Purpose – A new modelling technique is developed to model the nonlinear behaviour of corrosion damaged reinforced concrete (RC) bridge piers subject to cyclic loading. The model employs a nonlinear beam-column element with multi-mechanical fibre sections using OpenSees. The nonlinear uniaxial material models used in the fibre sections account for the effect of corrosion damage on vertical reinforcing, cracked cover concrete due to corrosion of vertical bars and damaged confined concrete due to corrosion of horizontal tie reinforcement. An advance material model is used to simulate the nonlinear behaviour of the vertical reinforcing bars that accounts for combined impact of inelastic buckling and low-cycle fatigue degradation. The basic uncorroded model is verified by comparison of the computation and observed response of RC columns with uncorroded reinforcement. This model is used in an exploration study of recently tested RC components to investigate the impact of different corrosion models on the inelastic response of corrosion damaged RC columns. The paper aims to discuss these issues. Design/methodology/approach – A series of pushover and cyclic analyses on a hypothetical corroded RC columns are conducted. The impact of corrosion on reinforcing steel and concrete is modelled. The influence of cyclic degradation due to low-cycle fatigue is also modelled.

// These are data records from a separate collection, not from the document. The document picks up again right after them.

Relaxed structures: BeTe

Biaxial strain was applied to BeTe in the (11-20) plane. Positive strain is tensile. The atoms and the rest of the lattice relaxed, so that the only stress is the imposed one.

BeTe (P63mc), relaxed in vdW-DF3-opt1 (Quantum ESPRESSO):
{"group": "P6_3mc", "cell": {"a": 3.965, "c": 6.554}, "sites": [["Be", "2b", "1/3", "2/3", 0.0004], ["Te", "2b", "1/3", "2/3", 0.3737]]}

BeTe (P63mc), relaxed in WC (Quantum ESPRESSO):
{"group": "P6_3mc", "cell": {"a": 3.956, "c": 6.534}, "sites": [["Be", "2b", "1/3", "2/3", 0.0003], ["Te", "2b", "1/3", "2/3", 0.3738]]}

BeTe (P63mc), -0.75% biaxial strain in the (11-20) plane, relaxed in r2SCAN (VASP):
{"group": "Cmc2_1", "cell": {"a": 4.003, "b": 6.857, "c": 6.541}, "sites": [["Be", "4a", 0, 0.3334, 0.9999], ["Te", "4a", 0, 0.3323, 0.626]]}

BeTe (P63mc), -0.75% biaxial strain in the (11-20) plane, relaxed in PBEsol (GPAW):
{"group": "Cmc2_1", "cell": {"a": 3.967, "b": 6.792, "c": 6.476}, "sites": [["Be", "4a", 0, 0.3332, 0], ["Te", "4a", 0, 0.3322, 0.6259]]}

BeTe (P63mc), -0.75% biaxial strain in the (11-20) plane, relaxed in vdW-DF3-opt1 (Quantum ESPRESSO):
{"group": "Cmc2_1", "cell": {"a": 3.98, "b": 6.815, "c": 6.505}, "sites": [["Be", "4a", 0, 0.3333, 0.9999], ["Te", "4a", 0, 0.3322, 0.626]]}

BeTe (P63mc), -0.75% biaxial strain in the (11-20) plane, relaxed in WC (Quantum ESPRESSO):
{"group": "Cmc2_1", "cell": {"a": 3.972, "b": 6.801, "c": 6.485}, "sites": [["Be", "4a", 0, 0.3333, 0], ["Te", "4a", 0, 0.3322, 0.6259]]}

BeTe (P63mc), -0.75% biaxial strain in the (11-20) plane, relaxed in HSE06 (VASP):
{"group": "Cmc2_1", "cell": {"a": 3.98, "b": 6.819, "c": 6.498}, "sites": [["Be", "4a", 0, 0.3333, 0.0001], ["Te", "4a", 0, 0.3323, 0.6258]]}

BeTe (P63mc), +0.75% biaxial strain in the (11-20) plane, relaxed in r2SCAN (VASP):
{"group": "Cmc2_1", "cell": {"a": 3.976, "b": 6.961, "c": 6.64}, "sites": [["Be", "4a", 0, 0.3333, 0.4994], ["Te", "4a", 0, 0.3343, 0.1265]]}

BeTe (P63mc), +0.75% biaxial strain in the (11-20) plane, relaxed in PBEsol (GPAW):
{"group": "Cmc2_1", "cell": {"a": 3.937, "b": 6.895, "c": 6.574}, "sites": [["Be", "4a", 0, 0.3334, 0.4994], ["Te", "4a", 0, 0.3343, 0.1265]]}

BeTe (P63mc), +0.75% biaxial strain in the (11-20) plane, relaxed in vdW-DF3-opt1 (Quantum ESPRESSO):
{"group": "Cmc2_1", "cell": {"a": 3.951, "b": 6.918, "c": 6.603}, "sites": [["Be", "4a", 0, 0.3334, 0.4993], ["Te", "4a", 0, 0.3343, 0.1266]]}

BeTe (P63mc), +0.75% biaxial strain in the (11-20) plane, relaxed in WC (Quantum ESPRESSO):
{"group": "Cmc2_1", "cell": {"a": 3.942, "b": 6.904, "c": 6.583}, "sites": [["Be", "4a", 0, 0.3334, 0.4994], ["Te", "4a", 0, 0.3343, 0.1265]]}

BeTe (P63mc), +0.75% biaxial strain in the (11-20) plane, relaxed in HSE06 (VASP):
{"group": "Cmc2_1", "cell": {"a": 3.953, "b": 6.922, "c": 6.596}, "sites": [["Be", "4a", 0, 0.3334, 0.4995], ["Te", "4a", 0, 0.3342, 0.1264]]}

BeTe (P63mc), +1.5% biaxial strain in the (11-20) plane, relaxed in r2SCAN (VASP):
{"group": "Cmc2_1", "cell": {"a": 3.964, "b": 7.013, "c": 6.689}, "sites": [["Be", "4a", 0, 0.3332, 0.4993], ["Te", "4a", 0, 0.3351, 0.1266]]}

BeTe (P63mc), +1.5% biaxial strain in the (11-20) plane, relaxed in PBEsol (GPAW):
{"group": "Cmc2_1", "cell": {"a": 3.924, "b": 6.946, "c": 6.623}, "sites": [["Be", "4a", 0, 0.3335, 0.4991], ["Te", "4a", 0, 0.3352, 0.1268]]}

BeTe (P63mc), +1.5% biaxial strain in the (11-20) plane, relaxed in vdW-DF3-opt1 (Quantum ESPRESSO):
{"group": "Cmc2_1", "cell": {"a": 3.938, "b": 6.97, "c": 6.653}, "sites": [["Be", "4a", 0, 0.3334, 0.4991], ["Te", "4a", 0, 0.3352, 0.1268]]}

BeTe (P63mc), +1.5% biaxial strain in the (11-20) plane, relaxed in WC (Quantum ESPRESSO):
{"group": "Cmc2_1", "cell": {"a": 3.929, "b": 6.956, "c": 6.632}, "sites": [["Be", "4a", 0, 0.3335, 0.4991], ["Te", "4a", 0, 0.3352, 0.1268]]}

BeTe (P63mc), +1.5% biaxial strain in the (11-20) plane, relaxed in HSE06 (VASP):
{"group": "Cmc2_1", "cell": {"a": 3.941, "b": 6.973, "c": 6.645}, "sites": [["Be", "4a", 0, 0.3334, 0.4993], ["Te", "4a", 0, 0.335, 0.1266]]}

BeTe (P63mc), +1.5% biaxial strain in the (11-20) plane, other dimensions held, relaxed in r2SCAN (VASP):
{"group": "Cmc2_1", "cell": {"a": 3.989, "b": 7.013, "c": 6.689}, "sites": [["Be", "4a", 0, 0.3332, 0.4994], ["Te", "4a", 0, 0.3346, 0.1265]]}

BeTe (P63mc), +1.5% biaxial strain in the (11-20) plane, other dimensions held, relaxed in PBEsol (GPAW):
{"group": "Cmc2_1", "cell": {"a": 3.951, "b": 6.946, "c": 6.623}, "sites": [["Be", "4a", 0, 0.3334, 0.4993], ["Te", "4a", 0, 0.3346, 0.1266]]}

BeTe (P63mc), +1.5% biaxial strain in the (11-20) plane, other dimensions held, relaxed in vdW-DF3-opt1 (Quantum ESPRESSO):
{"group": "Cmc2_1", "cell": {"a": 3.965, "b": 6.97, "c": 6.653}, "sites": [["Be", "4a", 0, 0.3333, 0.4993], ["Te", "4a", 0, 0.3346, 0.1266]]}

BeTe (P63mc), +1.5% biaxial strain in the (11-20) plane, other dimensions held, relaxed in WC (Quantum ESPRESSO):
{"group": "Cmc2_1", "cell": {"a": 3.956, "b": 6.956, "c": 6.632}, "sites": [["Be", "4a", 0, 0.3334, 0.4994], ["Te", "4a", 0, 0.3346, 0.1265]]}

BeTe (P63mc), +1.5% biaxial strain in the (11-20) plane, other dimensions held, relaxed in HSE06 (VASP):
{"group": "Cmc2_1", "cell": {"a": 3.966, "b": 6.973, "c": 6.645}, "sites": [["Be", "4a", 0, 0.3333, 0.4995], ["Te", "4a", 0, 0.3346, 0.1264]]}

Findings – Corrosion has a more significant impact on ductility loss of RC columns than the strength loss plastic moment capacity It was found that the flexural failure is initiated by buckling of vertical bars and crushing of core concrete which then followed by fracture of bars in tension. The analyses results showed that for seismic performance and evaluation of existing corroded bridges monotonic pushover analysis is insufficient. The cyclic degradation due to low-cycle fatigue has a significant influence on the response of corroded RC columns. Originality/value – The finite element developed in this paper is the most comprehensive model to date that is able to capture the onlinear behaviour of corroded RC columns under cyclic loading up to complete collapse.